#### Task prompt
According to the blog post about the old Toyota Camry, which two instruments quit on the drive back from 57th Street Books?

Well, there are some good reasons I have assiduously avoided car ownership for the last 20+ years of my life. I'm not the most organized person on the planet when it comes to paperwork. I like not spending money. I'm a mechanical idiot.
Most of these weaknesses have come into play rapidly since I bit the bullet a month ago and bought a friend's old Toyota Camry. The car looks like a dream--one owner whom I know, no major repairs, meticulous records on the vehicle and the friend hasn't driven it very much (less than 75,000 miles in over 10 years). Just my luck, something went wrong with it less than a month after I bought it.
Saturday afternoon I took Jo, Beth and Amy over to 57th Street Books so they could go shopping--Jo wanted more James Patterson; I think Amy got a Japanese anime book and I forget what Beth picked out. On the way back, the speedometer and the tach stopped working.
I knew I needed to take it to the shop, but I took a chance and drove it twice--once yesterday and once today--to take care of some meetings, thinking once it went to the shop God only knows how long it would take to come back. Besides, my dad used to keep an old bomber around and the speedometer didn't work on it, so I am familiar with judging one's relative speed without a reliable gauge. Yesterday the car drove fine. Today, not so much.
I had a meeting in Bridgeport today--not far but not convienent by public transit. So I went out and started the car. The radio died before I got to 35th Street. The wipers began to slow. The car had trouble accelerating after stop lights. Uh-oh. But I was committed--had to get to the meeting. I got it into the parking lot and was pretty sure I'd need a jump to get home. Fortunately, after the meeting, someone there had cables. As I suspected, the car wouldn't start. He looked at the battery, said it was corroded and warned me the alternator might be in bad shape too, from working extra hard to start a failing battery.

#### Given material
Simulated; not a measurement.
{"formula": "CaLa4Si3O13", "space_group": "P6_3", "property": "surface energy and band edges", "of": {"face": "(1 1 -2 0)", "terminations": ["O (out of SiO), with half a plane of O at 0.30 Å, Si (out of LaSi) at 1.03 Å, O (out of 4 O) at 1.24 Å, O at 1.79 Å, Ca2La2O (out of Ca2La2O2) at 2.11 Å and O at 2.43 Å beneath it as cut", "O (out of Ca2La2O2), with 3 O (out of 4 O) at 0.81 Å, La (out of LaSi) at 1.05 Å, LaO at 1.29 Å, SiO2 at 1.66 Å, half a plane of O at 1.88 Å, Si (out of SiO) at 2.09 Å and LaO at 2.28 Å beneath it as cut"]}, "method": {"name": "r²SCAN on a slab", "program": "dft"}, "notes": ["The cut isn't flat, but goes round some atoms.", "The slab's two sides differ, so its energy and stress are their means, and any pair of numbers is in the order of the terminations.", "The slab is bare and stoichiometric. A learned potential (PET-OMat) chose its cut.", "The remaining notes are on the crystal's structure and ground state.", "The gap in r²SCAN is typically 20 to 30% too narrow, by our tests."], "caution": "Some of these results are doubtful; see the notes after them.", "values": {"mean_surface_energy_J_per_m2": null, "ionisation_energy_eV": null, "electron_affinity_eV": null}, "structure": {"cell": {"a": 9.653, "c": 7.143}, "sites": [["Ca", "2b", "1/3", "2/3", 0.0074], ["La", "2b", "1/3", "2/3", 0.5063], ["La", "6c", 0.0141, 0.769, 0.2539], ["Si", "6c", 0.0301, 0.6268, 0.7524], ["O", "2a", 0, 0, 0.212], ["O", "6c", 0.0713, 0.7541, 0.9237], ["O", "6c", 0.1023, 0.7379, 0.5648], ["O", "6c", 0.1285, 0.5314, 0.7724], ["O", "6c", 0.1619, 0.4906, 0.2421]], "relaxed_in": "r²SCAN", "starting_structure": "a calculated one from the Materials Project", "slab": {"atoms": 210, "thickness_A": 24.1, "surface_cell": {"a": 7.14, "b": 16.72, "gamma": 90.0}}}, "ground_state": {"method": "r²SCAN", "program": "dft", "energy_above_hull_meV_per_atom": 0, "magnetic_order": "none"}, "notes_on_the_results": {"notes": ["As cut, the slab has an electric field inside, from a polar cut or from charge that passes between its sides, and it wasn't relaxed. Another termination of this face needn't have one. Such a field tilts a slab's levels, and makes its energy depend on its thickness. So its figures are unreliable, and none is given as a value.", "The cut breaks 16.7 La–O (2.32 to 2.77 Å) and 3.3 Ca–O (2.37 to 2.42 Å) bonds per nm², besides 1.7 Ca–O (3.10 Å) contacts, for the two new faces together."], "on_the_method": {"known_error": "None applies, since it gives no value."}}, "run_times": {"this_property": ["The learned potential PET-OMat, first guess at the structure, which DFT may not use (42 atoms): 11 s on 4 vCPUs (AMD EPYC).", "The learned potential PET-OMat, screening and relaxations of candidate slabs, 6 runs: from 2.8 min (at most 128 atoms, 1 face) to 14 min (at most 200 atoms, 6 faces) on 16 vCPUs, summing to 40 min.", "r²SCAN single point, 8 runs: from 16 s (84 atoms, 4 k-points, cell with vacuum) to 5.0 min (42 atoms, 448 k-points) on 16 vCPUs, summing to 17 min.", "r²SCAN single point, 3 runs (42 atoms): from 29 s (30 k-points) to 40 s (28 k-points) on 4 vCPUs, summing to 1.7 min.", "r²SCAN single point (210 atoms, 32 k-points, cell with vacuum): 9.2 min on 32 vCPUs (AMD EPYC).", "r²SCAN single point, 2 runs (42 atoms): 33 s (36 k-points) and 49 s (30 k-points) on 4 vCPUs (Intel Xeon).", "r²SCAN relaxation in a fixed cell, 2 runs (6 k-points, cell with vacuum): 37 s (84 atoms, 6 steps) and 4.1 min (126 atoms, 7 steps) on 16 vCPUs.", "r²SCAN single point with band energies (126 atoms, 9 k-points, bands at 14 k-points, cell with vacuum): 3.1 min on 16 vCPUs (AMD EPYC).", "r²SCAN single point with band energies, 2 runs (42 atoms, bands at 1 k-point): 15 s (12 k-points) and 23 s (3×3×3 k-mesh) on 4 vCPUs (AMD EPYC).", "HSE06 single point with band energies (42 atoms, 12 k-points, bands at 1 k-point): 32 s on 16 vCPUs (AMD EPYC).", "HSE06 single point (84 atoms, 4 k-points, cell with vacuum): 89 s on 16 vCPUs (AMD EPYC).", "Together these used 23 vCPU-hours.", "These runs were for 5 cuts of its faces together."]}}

#### Solution below
The speedometer and the tach.